7

Here is my code so far:

def main():
    for var in range (1, 101):
        num= IsPrime(var)
        if num == 'true':
             print(var, end=', ') 

The IsPrime function calculates whether or not a function is prime.

I need to print out the prime numbers from 1 to 100 formatted into a single line with commas and spaces in between. for example, output should look like:

2,  3,  5,  7,  11,  13,  17,  19,  23,  29,  31,  37,  41,  43,  47,  53,  59,  61,  67,  71,  73,  79,  83,  89,  97 

I tried to run my program, but I always get a trailing comma at the end of 97. I don't know how to remove the comma, and because it is a loop, str.rstrip and [:-1] don't work.

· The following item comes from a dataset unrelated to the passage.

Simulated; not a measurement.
{"formula": "Ru2TiGa", "space_group": "Fm-3m", "property": "Mössbauer parameters", "of": {"nucleus": "99Ru"}, "method": {"name": "r²SCAN", "program": "dft", "known_error": "In our tests its isomer shifts missed 11 measured ones by 0.06 mm/s on average, of a range of 1.9."}, "notes": ["The parameters are for atoms at rest. Velocities are for the γ ray of 89.4 keV.", "The isomer shift is against Ru metal, from the density at the nucleus by a straight line that is fitted to the measured shifts of 11 sites. Four of those are complex ions, which we calculated in salts of our own choice."], "values": {"sites": {"Ru": {"isomer_shift_mm_per_s": -0.35, "quadrupole_coupling_mm_per_s": 0}}}, "structure": {"cell": {"a": 6.06}, "sites": [["Ru", "8c", 0.25, 0.25, 0.25], ["Ti", "4a", 0, 0, 0], ["Ga", "4b", 0.5, 0.5, 0.5]], "relaxed_in": "r²SCAN", "starting_structure": "a calculated one from the Open Quantum Materials Database"}, "ground_state": {"method": "r²SCAN", "program": "dft", "energy_above_hull_meV_per_atom": 0, "magnetic_order": "none"}, "notes_on_the_results": {"notes": ["By Löwdin's projections, Ru's d orbitals hold 7.45 electrons. These counts move charge from anions to cations, so they compare only between sites with like neighbours, and to about 0.03 electron."]}, "run_times": {"this_property": ["r²SCAN single point with electric field gradients, 2 runs (4 atoms): 11 s (19×19×19 k-mesh) and 20 s (26×26×26 k-mesh) on 4 vCPUs (AMD EPYC).", "r²SCAN single point (4 atoms, 16×16×16 k-mesh): 9 s on 4 vCPUs (AMD EPYC).", "Together these used 2.7 vCPU-minutes."]}}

I need to use a loop and I can't use

print('2') 
print(', ', var, end='') 

for the other prime numbers.

I can't tell if there's an easier way to code this or I'm not aware of a function that can do this correctly.

1
  • IsPrime(var) should be returning a boolean not a string then if IsPrime(var) would be sufficient to check Commented Jul 19, 2015 at 23:52

2 Answers 2

10

The idiomatic Python code in my opinion would look something like this:

print(', '.join([str(x) for x in xrange(1, 101) if IsPrime(x) == 'true']))

(Things would be better if IsPrime actually returned True or False instead of a string)

This is functional instead of imperative code.

If you want imperative code, you should print the ', ' before each element excepting the first item of the loop. You can do this with a boolean variable which you set to true after you've seen one item.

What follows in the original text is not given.